- Task goal
Once you reach the line that holds "center (site 3" in the listing below, output it and every line after it through the line that holds "(harmonic mean over", word for word.

- Record extracts

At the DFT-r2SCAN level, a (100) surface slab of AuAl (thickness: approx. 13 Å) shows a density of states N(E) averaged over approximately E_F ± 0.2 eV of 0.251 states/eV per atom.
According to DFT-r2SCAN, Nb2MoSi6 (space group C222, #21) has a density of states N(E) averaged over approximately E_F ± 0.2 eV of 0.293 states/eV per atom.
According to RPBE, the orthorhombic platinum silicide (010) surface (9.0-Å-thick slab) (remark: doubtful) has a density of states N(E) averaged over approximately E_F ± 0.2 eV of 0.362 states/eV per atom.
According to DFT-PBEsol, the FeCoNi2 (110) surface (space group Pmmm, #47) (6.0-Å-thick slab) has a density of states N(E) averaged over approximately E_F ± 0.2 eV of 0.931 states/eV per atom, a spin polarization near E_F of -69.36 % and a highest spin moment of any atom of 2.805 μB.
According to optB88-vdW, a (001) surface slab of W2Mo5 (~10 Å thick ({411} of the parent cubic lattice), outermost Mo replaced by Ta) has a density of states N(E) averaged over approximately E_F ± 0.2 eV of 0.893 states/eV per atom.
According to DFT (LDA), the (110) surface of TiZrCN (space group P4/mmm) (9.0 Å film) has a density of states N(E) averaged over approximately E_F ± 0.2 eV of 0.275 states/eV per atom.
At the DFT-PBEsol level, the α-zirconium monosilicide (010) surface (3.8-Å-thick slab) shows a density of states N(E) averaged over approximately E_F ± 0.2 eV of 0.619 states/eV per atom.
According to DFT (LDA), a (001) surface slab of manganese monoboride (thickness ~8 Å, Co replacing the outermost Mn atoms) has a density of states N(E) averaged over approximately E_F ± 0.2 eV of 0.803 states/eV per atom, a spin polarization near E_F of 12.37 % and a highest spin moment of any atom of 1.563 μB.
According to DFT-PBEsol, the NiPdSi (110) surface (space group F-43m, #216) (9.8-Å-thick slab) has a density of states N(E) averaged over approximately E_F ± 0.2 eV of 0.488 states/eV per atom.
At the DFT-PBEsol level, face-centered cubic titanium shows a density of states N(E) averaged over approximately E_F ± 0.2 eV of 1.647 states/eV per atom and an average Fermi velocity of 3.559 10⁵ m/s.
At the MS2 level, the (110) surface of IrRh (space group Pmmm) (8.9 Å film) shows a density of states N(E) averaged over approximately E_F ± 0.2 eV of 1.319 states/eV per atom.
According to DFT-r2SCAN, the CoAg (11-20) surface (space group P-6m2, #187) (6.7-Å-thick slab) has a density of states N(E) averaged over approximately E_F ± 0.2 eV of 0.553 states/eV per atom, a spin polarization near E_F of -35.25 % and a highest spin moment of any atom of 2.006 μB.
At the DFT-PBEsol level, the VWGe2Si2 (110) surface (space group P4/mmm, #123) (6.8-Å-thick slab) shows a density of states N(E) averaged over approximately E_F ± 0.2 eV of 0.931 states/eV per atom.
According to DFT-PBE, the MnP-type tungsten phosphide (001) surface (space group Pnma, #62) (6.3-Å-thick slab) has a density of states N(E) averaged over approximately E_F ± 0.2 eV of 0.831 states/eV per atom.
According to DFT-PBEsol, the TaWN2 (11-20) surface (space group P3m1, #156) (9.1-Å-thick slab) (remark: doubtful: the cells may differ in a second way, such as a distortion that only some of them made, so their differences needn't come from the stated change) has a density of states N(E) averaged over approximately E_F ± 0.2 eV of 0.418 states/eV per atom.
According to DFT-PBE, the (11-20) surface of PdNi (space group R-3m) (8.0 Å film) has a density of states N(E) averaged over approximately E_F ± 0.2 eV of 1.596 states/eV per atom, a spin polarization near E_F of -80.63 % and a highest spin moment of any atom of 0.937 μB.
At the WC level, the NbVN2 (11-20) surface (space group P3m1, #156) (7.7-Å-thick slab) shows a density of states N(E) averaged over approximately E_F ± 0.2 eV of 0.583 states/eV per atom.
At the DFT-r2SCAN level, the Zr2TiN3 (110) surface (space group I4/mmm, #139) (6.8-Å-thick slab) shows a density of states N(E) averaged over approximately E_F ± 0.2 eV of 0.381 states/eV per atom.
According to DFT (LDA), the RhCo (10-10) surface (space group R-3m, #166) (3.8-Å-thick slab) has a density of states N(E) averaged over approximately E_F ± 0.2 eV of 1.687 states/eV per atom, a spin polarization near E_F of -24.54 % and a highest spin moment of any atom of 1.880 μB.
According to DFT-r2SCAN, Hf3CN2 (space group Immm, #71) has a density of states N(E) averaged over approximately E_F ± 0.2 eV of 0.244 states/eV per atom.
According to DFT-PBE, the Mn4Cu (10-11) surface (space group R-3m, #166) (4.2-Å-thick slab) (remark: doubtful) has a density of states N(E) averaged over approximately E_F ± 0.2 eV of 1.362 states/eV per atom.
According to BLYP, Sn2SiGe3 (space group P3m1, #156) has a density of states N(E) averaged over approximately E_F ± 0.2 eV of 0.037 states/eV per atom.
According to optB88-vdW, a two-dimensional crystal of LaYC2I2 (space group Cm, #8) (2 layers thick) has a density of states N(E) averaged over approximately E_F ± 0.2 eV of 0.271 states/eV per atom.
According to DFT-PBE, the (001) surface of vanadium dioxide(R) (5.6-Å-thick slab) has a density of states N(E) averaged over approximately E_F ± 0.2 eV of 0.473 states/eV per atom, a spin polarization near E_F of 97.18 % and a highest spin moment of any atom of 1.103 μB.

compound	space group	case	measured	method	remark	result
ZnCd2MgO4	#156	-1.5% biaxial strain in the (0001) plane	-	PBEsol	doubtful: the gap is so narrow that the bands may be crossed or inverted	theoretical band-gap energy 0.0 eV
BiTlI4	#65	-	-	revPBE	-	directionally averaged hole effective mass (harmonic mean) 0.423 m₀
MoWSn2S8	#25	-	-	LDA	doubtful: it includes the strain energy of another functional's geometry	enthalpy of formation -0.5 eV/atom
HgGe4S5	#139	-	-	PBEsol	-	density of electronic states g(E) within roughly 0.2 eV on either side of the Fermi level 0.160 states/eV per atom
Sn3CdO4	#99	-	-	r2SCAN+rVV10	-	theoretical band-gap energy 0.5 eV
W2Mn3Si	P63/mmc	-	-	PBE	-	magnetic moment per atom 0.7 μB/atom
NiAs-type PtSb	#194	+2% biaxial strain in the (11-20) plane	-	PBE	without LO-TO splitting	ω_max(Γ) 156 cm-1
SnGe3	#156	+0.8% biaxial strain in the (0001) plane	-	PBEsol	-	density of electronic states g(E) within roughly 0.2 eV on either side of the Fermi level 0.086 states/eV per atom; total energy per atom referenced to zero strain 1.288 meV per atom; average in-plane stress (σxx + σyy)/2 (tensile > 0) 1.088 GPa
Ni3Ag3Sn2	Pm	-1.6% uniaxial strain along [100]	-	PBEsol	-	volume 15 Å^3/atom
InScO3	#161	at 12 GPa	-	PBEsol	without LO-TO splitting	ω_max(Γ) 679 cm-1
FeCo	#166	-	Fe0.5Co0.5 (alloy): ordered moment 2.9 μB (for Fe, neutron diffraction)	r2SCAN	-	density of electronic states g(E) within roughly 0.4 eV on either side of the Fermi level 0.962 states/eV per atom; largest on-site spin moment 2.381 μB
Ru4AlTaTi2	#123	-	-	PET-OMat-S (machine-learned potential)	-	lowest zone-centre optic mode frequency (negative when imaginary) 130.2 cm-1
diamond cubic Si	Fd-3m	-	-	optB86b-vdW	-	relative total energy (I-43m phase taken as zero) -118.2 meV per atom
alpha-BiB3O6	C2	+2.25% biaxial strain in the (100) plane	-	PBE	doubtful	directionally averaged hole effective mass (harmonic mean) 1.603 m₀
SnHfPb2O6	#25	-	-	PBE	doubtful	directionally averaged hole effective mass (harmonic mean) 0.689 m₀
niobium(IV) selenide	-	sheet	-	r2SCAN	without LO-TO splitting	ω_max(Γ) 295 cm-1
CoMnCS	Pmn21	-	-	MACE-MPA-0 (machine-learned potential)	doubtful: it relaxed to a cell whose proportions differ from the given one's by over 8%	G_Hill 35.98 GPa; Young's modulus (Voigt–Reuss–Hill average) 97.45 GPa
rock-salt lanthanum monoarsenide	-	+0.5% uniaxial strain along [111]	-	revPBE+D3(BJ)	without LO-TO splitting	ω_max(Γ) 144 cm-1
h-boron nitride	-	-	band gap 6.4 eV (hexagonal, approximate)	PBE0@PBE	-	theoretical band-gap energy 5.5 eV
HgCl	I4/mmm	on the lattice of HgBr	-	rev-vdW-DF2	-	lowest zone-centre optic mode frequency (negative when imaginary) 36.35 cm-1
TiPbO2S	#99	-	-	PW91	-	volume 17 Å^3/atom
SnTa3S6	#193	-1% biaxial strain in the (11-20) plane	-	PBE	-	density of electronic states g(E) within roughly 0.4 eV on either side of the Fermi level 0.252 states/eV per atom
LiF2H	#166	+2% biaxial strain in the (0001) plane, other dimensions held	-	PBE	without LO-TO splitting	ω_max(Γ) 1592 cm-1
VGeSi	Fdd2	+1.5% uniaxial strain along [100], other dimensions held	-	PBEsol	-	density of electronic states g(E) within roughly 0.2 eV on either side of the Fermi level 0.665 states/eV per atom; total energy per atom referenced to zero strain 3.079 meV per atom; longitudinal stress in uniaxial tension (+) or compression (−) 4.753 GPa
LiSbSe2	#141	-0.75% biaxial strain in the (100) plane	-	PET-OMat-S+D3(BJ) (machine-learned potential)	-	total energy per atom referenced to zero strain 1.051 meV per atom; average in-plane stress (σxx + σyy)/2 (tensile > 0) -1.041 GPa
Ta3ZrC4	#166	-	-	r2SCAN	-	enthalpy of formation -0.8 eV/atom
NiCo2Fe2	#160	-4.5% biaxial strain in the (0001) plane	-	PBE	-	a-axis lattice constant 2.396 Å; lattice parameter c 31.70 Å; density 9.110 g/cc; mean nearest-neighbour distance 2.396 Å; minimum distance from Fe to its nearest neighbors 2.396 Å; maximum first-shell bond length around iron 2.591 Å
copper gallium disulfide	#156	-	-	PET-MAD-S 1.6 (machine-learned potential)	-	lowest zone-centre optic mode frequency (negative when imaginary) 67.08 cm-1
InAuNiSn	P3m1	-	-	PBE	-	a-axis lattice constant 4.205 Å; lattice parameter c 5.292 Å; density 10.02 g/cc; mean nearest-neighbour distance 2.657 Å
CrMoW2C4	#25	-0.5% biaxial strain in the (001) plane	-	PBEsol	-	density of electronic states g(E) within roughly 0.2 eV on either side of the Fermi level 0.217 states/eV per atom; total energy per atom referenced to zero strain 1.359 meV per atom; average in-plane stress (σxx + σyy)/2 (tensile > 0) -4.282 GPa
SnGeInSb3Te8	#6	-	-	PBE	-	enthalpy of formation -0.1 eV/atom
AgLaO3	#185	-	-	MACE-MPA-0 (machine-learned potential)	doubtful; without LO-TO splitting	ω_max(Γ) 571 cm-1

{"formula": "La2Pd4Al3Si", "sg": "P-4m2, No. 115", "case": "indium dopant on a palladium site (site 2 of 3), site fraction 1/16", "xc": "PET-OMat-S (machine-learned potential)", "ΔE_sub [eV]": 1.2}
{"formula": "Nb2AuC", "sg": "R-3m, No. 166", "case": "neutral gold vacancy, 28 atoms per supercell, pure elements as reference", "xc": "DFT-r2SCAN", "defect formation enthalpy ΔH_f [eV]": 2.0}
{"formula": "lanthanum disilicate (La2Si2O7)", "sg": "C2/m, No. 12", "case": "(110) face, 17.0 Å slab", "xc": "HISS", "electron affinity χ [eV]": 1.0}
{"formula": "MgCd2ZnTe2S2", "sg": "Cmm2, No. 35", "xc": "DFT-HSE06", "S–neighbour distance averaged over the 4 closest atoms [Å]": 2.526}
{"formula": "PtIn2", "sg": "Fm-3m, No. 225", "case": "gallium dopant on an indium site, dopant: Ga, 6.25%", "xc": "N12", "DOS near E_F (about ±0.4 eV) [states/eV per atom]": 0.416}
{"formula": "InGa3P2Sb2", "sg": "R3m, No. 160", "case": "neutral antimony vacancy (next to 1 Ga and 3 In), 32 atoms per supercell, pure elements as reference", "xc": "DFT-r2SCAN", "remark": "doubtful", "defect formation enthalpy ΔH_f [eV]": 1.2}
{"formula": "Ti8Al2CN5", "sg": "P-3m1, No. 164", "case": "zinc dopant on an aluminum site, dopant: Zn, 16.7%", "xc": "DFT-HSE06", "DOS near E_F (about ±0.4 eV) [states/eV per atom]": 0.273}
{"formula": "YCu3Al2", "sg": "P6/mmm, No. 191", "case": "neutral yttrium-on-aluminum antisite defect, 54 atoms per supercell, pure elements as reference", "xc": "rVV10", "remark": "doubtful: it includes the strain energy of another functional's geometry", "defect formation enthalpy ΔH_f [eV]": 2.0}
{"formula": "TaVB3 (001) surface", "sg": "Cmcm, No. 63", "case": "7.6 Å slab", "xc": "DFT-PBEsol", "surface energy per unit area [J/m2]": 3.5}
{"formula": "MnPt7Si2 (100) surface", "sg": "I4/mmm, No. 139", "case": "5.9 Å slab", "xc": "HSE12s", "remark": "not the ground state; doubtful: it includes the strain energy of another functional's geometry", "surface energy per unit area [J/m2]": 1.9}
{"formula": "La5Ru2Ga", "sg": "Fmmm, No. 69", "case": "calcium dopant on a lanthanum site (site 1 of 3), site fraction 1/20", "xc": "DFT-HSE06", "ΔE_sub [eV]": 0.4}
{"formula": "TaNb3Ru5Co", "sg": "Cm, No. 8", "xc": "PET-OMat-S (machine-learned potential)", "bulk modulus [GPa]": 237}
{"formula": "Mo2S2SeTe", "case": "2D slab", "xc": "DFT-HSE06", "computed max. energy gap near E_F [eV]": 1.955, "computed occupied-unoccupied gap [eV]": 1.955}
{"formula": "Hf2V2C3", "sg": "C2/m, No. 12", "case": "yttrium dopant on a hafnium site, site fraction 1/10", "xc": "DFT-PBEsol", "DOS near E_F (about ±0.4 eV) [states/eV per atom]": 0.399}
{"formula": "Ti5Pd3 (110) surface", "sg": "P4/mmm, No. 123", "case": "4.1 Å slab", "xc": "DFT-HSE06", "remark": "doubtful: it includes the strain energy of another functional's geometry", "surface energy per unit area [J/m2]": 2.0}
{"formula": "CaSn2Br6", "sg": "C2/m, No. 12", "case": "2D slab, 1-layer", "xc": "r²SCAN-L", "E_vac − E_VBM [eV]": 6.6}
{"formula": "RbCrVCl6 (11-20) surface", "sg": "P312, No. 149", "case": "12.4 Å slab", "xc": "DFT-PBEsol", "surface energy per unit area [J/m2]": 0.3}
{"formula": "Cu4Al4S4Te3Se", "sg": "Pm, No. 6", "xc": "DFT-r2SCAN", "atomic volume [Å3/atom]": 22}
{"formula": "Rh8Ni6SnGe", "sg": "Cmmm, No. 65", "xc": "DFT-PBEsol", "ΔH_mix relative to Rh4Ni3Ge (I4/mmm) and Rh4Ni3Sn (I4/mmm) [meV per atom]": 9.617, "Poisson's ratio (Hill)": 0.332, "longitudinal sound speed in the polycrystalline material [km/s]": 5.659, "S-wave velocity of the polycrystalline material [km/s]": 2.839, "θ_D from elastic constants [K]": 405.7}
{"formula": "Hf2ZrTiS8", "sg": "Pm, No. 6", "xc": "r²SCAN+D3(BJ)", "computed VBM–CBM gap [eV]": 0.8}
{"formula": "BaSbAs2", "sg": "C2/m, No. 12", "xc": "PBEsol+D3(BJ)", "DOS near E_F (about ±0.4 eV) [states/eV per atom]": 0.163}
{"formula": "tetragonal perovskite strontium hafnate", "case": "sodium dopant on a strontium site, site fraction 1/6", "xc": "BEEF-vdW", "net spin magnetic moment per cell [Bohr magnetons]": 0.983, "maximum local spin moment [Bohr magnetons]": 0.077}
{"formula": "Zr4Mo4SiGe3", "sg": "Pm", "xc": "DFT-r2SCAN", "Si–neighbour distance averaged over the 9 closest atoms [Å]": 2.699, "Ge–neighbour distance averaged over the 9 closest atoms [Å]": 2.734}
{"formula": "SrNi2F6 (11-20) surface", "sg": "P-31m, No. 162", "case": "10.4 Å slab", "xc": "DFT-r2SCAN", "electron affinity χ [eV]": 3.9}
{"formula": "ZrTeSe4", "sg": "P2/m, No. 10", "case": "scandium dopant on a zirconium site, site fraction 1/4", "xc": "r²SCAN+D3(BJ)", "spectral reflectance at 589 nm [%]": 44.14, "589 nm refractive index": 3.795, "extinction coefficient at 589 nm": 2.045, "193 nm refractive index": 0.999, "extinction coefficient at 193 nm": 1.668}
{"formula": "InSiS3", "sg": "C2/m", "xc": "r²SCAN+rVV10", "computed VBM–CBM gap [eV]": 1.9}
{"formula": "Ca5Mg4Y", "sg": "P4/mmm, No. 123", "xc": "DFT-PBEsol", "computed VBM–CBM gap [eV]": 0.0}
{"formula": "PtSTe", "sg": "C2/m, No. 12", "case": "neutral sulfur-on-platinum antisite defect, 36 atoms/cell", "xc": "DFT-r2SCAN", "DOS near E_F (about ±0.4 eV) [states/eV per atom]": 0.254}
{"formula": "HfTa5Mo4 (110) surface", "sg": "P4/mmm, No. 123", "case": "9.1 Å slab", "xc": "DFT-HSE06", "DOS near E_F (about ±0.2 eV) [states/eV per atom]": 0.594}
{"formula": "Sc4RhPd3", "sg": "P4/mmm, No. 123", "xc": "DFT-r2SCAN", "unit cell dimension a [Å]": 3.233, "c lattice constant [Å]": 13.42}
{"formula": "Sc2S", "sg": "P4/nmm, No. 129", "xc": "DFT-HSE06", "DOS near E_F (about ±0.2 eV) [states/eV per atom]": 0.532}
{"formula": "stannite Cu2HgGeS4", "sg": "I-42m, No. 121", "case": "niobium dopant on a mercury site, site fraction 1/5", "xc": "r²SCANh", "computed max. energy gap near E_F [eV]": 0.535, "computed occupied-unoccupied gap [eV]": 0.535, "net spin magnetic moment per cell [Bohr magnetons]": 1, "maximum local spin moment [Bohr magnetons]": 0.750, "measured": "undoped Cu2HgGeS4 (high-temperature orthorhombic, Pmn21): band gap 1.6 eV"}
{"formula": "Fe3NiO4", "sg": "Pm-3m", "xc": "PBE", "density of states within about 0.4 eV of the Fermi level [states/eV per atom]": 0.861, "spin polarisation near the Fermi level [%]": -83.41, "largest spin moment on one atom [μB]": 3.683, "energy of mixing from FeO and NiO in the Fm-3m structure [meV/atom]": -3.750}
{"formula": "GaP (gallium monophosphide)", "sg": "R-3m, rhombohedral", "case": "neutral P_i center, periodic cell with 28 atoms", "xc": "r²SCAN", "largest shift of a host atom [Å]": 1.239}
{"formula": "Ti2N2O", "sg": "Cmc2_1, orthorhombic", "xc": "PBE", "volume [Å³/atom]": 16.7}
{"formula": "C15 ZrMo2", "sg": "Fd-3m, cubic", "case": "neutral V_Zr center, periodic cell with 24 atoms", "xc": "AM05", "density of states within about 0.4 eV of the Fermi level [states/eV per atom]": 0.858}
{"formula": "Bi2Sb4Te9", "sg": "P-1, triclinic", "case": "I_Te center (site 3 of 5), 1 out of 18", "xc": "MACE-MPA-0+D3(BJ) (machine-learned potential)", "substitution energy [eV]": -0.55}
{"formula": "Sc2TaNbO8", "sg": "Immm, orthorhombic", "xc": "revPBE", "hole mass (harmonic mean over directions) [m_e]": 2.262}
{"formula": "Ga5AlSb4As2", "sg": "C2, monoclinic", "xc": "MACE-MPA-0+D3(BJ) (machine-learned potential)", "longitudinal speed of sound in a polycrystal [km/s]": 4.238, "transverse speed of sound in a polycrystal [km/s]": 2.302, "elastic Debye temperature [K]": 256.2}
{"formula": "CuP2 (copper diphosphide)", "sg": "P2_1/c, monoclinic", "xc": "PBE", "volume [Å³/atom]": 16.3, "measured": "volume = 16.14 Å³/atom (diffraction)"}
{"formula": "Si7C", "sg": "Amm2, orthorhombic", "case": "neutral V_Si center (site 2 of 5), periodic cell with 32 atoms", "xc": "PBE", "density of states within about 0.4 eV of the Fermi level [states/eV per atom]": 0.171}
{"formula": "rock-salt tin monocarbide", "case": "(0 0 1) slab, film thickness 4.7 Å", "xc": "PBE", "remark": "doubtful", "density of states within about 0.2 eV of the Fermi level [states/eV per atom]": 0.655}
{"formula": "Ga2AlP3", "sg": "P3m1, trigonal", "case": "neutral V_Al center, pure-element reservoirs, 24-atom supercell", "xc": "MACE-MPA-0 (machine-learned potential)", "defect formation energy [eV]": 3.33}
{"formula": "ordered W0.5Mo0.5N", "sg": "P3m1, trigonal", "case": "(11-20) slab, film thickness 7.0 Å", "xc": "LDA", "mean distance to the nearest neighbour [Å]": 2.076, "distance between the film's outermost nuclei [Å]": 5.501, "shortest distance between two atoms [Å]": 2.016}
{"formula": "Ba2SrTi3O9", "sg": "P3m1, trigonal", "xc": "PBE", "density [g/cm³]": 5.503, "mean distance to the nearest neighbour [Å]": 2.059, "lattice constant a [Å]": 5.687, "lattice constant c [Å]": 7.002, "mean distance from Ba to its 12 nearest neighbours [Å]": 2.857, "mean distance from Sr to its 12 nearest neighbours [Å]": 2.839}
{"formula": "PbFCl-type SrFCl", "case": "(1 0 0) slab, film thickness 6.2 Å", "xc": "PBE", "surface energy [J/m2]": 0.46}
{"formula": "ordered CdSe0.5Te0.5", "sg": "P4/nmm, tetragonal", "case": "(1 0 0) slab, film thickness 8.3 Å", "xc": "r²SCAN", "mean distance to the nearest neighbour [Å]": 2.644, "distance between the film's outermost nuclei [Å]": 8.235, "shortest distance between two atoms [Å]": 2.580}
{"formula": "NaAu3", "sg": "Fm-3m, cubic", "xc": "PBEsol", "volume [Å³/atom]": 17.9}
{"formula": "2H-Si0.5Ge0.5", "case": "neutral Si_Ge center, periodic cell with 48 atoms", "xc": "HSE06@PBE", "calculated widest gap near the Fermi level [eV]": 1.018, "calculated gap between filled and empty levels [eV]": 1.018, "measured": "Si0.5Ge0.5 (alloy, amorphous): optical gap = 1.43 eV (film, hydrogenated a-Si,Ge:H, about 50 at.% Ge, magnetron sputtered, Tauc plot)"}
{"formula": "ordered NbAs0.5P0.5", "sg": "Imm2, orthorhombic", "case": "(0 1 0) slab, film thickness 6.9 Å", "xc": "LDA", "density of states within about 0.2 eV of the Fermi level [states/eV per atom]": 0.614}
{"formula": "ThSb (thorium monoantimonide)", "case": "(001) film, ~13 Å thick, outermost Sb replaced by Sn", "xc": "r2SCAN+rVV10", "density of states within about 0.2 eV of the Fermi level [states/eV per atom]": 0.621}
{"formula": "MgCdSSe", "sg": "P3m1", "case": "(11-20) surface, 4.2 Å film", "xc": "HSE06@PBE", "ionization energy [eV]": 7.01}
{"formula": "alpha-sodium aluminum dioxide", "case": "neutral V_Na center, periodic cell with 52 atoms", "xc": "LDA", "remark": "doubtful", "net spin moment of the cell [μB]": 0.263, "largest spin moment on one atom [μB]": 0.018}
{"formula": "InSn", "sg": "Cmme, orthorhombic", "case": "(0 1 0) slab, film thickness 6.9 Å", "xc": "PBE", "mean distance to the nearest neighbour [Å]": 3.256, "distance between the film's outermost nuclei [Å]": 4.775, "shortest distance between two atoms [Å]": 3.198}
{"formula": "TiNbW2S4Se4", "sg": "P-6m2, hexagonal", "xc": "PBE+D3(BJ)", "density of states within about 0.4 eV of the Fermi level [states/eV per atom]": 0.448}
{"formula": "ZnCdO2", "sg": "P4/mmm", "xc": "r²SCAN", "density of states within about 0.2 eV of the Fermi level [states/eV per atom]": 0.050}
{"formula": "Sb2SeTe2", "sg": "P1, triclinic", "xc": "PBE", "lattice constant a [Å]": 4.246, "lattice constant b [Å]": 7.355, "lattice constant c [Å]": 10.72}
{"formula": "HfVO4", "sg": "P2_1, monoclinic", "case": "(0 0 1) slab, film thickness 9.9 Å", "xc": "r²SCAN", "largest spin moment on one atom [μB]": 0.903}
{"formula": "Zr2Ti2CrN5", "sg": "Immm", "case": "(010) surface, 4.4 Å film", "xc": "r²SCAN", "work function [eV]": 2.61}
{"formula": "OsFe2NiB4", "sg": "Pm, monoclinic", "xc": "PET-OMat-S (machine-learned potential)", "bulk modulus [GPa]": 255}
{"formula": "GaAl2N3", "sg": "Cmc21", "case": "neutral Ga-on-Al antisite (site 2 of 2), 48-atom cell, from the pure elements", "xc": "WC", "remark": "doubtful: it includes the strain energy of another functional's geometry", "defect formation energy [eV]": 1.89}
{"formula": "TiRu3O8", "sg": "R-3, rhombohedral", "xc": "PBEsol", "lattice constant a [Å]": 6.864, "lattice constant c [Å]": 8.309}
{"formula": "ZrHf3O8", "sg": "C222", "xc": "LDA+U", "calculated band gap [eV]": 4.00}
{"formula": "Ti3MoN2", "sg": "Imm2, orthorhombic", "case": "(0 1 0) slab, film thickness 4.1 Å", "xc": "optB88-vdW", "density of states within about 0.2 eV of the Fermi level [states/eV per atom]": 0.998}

- Answer below
{"formula": "Bi2Sb4Te9", "sg": "P-1, triclinic", "case": "I_Te center (site 3 of 5), 1 out of 18", "xc": "MACE-MPA-0+D3(BJ) (machine-learned potential)", "substitution energy [eV]": -0.55}
{"formula": "Sc2TaNbO8", "sg": "Immm, orthorhombic", "xc": "revPBE", "hole mass (harmonic mean over directions) [m_e]": 2.262}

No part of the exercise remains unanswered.